The perfect gift for Blyton fans and new readers! A classic short tale from Enid Blyton's Magic Faraway Tree series, with fun and stunning new full-colour illustrations from Alex Paterson.
Beth, Joe, Frannie and Rick thought they had had quite enough of adventures, but soon go up the Faraway Tree again and find themselves in the Land of Dreams. The dastardly Sandman makes them fall asleep and Silky has to find a way to get them home in one piece!
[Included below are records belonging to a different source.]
trigonal HfTi2TaN4 (space group #156) | hybrid DFT (HSE06) | electronic density of states near the Fermi level (within about 0.4 eV) 0.284 states/eV per atom
orthorhombic Ca2Pt2Sn (space group #71), (100) surface, 8.9 Å film | N12 | electronic density of states near the Fermi level (within about 0.2 eV) 0.656 states/eV per atom
G-phase Ti6Co7Al16, Cu(Co) (site 1 of 2), 1 in 7 | DFT (PBEsol) | electronic density of states near the Fermi level (within about 0.4 eV) 0.622 states/eV per atom
rhombohedral InGa2Al3As6 (space group #146) | DD-RSH-CAM+SOC | theoretical largest energy gap near the Fermi level 1.641 eV | theoretical ε(lowest unoccupied) − ε(highest occupied) 1.641 eV
tetragonal KNaGdTaO5 (space group #129), (100) surface, 11.3 Å film | HISS | maximum site-projected spin moment 6.947 μ_B
cubic SrLaCoH6 (space group #216), neutral La(i), 36-atom cell | HSEsol | electronic density of states near the Fermi level (within about 0.4 eV) 0.057 states/eV per atom | spin polarization near the Fermi level 79.55 % | maximum site-projected spin moment 1.515 μ_B
monoclinic ordered MoS1.25Se0.5Te0.25 (space group #6), atomically thin sheet, 1 layer | DFT-LDA (remark: doubtful) | orientationally averaged effective hole mass (harmonic average) 0.642 m₀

Along the way, they encounter muffins that turn into kittens, a bus that turns into a plane and a boat, and lots more... The magical Faraway Tree has been entertaining readers for more than 75 years.
Now these colour short stories offer a great way for a whole host of young new readers to discover the adventures of Silky, Moon-Face, the Saucepan Man and all of their friends in the Enchanted Wood. Enid Blyton was born in East Dulwich, South London, in 1897. She wrote over six hundred books in her lifetime, including many of the 20th century's most popular children's series. Some of her best-known works include the Famous Five, the Secret Seven, Malory Towers, The Magic Faraway Tree, The Wishing Chair and Noddy.
Enid Blyton died in 1968 but remains one of the world's best-loved storytellers and is consistently voted a children's favourite in reader polls.